Written By Parke Shall of Orange Peel Investments. (This post is an edited and abridged version of the original).

The financial industry…and financial news networks…[have been] discussing whether or not the government should be getting involved with quantitative easing (QE4) in order to slow down or try to prevent the fall in the markets…This idea is unconscionable to us and it absolutely cannot happen. Here’s why.

The signal that the Federal Reserve would be sending the equity markets if they were to start quantitative easing just months after their first interest rate hike would be a signal that they do not have a steady hand and cannot be trusted…[Currently] they have a plan and according to comments last week from NYC Fed chair Dudley, they appear to be sticking to…[it and] we applaud them.

Markets have to go down. That is how markets work. They go up when there is a boom and they go down when there is a bust but, at the end of the day, free market supply and demand must dictate the prices of commodities and equities, otherwise it is a rigged game. Not only does it become a rigged game if the Fed steps and again, but the Fed could be making things significantly worse. (Look at the state of China for example. China’s markets are in turmoil not only because they’re in a bubble, but also because Chinese investors do not trust the Chinese government. The Chinese government has tried to step in and stop the market plunge, and we think that is ultimately going to make things significantly worse for the country in the long haul.) The Federal Reserve needs to continue as planned with their rate hikes, and the investing public needs to remember that it wasn’t long ago the Dow Jones Industrials were at 7000. Even at today’s correction levels, we are still double what we were during the subprime crisis.

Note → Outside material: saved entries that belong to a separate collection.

First-principles data

* tetragonal silver indium ditelluride [P-4m2], strained +1.2% in shear between [001] and [110]: SevenNet-l3i5 (machine-learned potential) energy relative to the unstrained cell 0.225 meV/atom, shear stress 0.171 GPa
* tetragonal HoOs2Pb2 [I4/mmm], cell parameters taken from HoOs2Sn2: PBEsol net magnetic moment 0.7 μB per atom
* Ti3SiO8 [C2/m], on the lattice of Sn3SiO8: PBE hole mass (harmonic mean over directions) 2.145 m_e
* LaC2 [I4/mmm], on the lattice of YC2: PBEsol lowest optical phonon at the zone centre (negative if imaginary) 372.4 cm⁻¹
* tetragonal Sc6AlB2Sb [P4/mmm]: PET-OMAD-S (machine-learned potential) volume 19 Å³ per atom
* rhombohedral Mn3SnAs [R-3m]: LDA (remark: not the ground state) calculated band gap 0.0 eV
* orthorhombic InAlN2 [Pna21]: r²SCAN formation energy -0.9 eV per atom
* vacancy-ordered double perovskite Cs2PtCl6 [Fm-3m]: HSE06@PBE calculated band gap 3.4 eV [measured: optical gap = 2.16 eV (powder)]
* rhombohedral Sc3InN4 [R-3m], ε_[0001] = +1.6%, uniaxial: WC mean electron effective mass 0.40 electron masses
* orthorhombic indium monoarsenide [Immm]: PBEsol formation energy -0.1 eV per atom [measured: InAs (F-43m): formation enthalpy = -58.6 kJ/mol (298 K)]
* WMo7 [P2/m], +1.2% biaxial strain in the (100) plane: PET-MAD-S 1.6 (machine-learned potential) energy relative to the unstrained cell 4.822 meV/atom, mean in-plane stress, positive in tension 4.129 GPa
* monoclinic Mg2CdZnTe4 [Pm]: PBE lowest optical phonon at the zone centre (negative if imaginary) 33.00 cm⁻¹, mean electronic relative permittivity 6.888
* TiGeO4 [F-43m]: PBEsol (remark: doubtful) hole mass (harmonic mean over directions) 2.266 m_e
* tetragonal SRO327, ε_[100] = -2%, uniaxial: MACE-MPA-0 (machine-learned potential) energy relative to the unstrained cell 1.970 meV/atom, uniaxial stress, positive in tension -2.384 GPa
* monoclinic gallium orthoniobate [C2/m], biaxially strained by +1.5% in the (010) plane: PET-OMat-S (machine-learned potential) energy relative to the unstrained cell 4.553 meV/atom, mean in-plane stress, positive in tension 3.592 GPa
* orthorhombic lanthanum cobaltate [Imma], ferromagnetically ordered: PBEsol formation energy -2.3 eV per atom [measured: LaCoO3 (R-3c): formation enthalpy = -1232 kJ/mol, or -2.554 eV/atom (powder, 298.15 K, acid solution calorimetry)]
* ottemannite ditin trisulfide [Pnma]: rVV10 longest distance from Sn to its first shell of neighbours 3.359 Å
* monoclinic Cd4SeTe3 [Cm]: r2SCAN+rVV10 (remark: doubtful: it includes the strain energy of another functional's geometry) energy relative to the Pm structure 0.86 meV/atom
* hcp wolfram: r²SCAN volume 16 Å³ per atom [measured: W (Im-3m): volume = 15.85 Å³/atom (diffraction)]
* NbMoS4, two-dimensional structure, biaxial strain ε_∥ = -1%: PBE density of states within about 0.2 eV of the Fermi level 0.498 states/eV per atom, energy relative to the unstrained cell 3.176 meV/atom, mean in-plane stress, positive in tension -1.515 N/m
* Mg2Pr3NiSn4 [Cmcm]: PBE volume 26 Å³ per atom
* hexagonal ZrCrN2 [P-6m2]: MACE-MPA-0 (machine-learned potential) shear modulus (Hill average) 85.61 GPa, Young's modulus (Hill average) 225.1 GPa, elastic constant C11 315.1 GPa, elastic constant C12 70.96 GPa, elastic constant C13 140.3 GPa, elastic constant C33 616.8 GPa
* CsCl-type caesium iodide [Pm-3m]: PBE volume 51 Å³ per atom [measured: volume = 47.62 Å³/atom (diffraction)]
* orthorhombic TbNi4Si [Cmmm], biaxially strained by -0.5% in the (001) plane: PET-OMat-S (machine-learned potential) volume 13 Å³ per atom
* monoclinic W3MoSe4Te4 [Pm], ε_[100] = -1.2%, uniaxial: LDA (remark: doubtful) mean electron effective mass 0.48 electron masses
* trigonal InGaAlSb3 [P3m1], biaxially strained by +1.5% in the (0001) plane: PBE0 calculated band gap 0.0 eV
* trigonal InGa4AlSb6 [P3m1]: PET-OMAD-S (machine-learned potential) volume 30 Å³ per atom
* rhombohedral GeScGaS4 [R3m], cell parameters taken from GeScSbS4: r²SCAN density of states within about 0.2 eV of the Fermi level 0.162 states/eV per atom
* Ti2Ni2InP [R3m], on the lattice of Ti2Ni2AlP: PET-OMat-S+D3(BJ) (machine-learned potential) shear modulus (Hill average) 80.79 GPa, Young's modulus (Hill average) 213.3 GPa, elastic constant C11 294.9 GPa, elastic constant C12 140.5 GPa, elastic constant C13 148.5 GPa, elastic constant C33 314.6 GPa
* cubic MnFePd6 [Fm-3m]: PET-OMat-S (machine-learned potential) lowest optical phonon at the zone centre (negative if imaginary) 59.91 cm⁻¹
* cubic silver fluosilicate [Fm-3m]: PBEsol+D3 lowest optical phonon at the zone centre (negative if imaginary) -62.36 cm⁻¹
* VSe2, sheet, on the lattice of MoSe2: HSE06 largest spin moment on one atom 1.296 μB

The Fed needs to recognize that oil is one of the big factors that is keeping the stock market down…it is basically moving in lock step with oil futures. Oil may go lower, and it may bring the market down with it. However, oil is not going to continue lower for much longer. We are not even talking about the price of oil recovering, we are just talking about the price of oil bottoming. If oil trades down to $20 a barrel but then finally steadies there and does not move lower, our markets should have time to take a breather and potentially steady themselves as well. If the Federal Reserve does not understand that this correction is temporary and necessary, it would be absolutely frightening for all investors in the U.S. markets.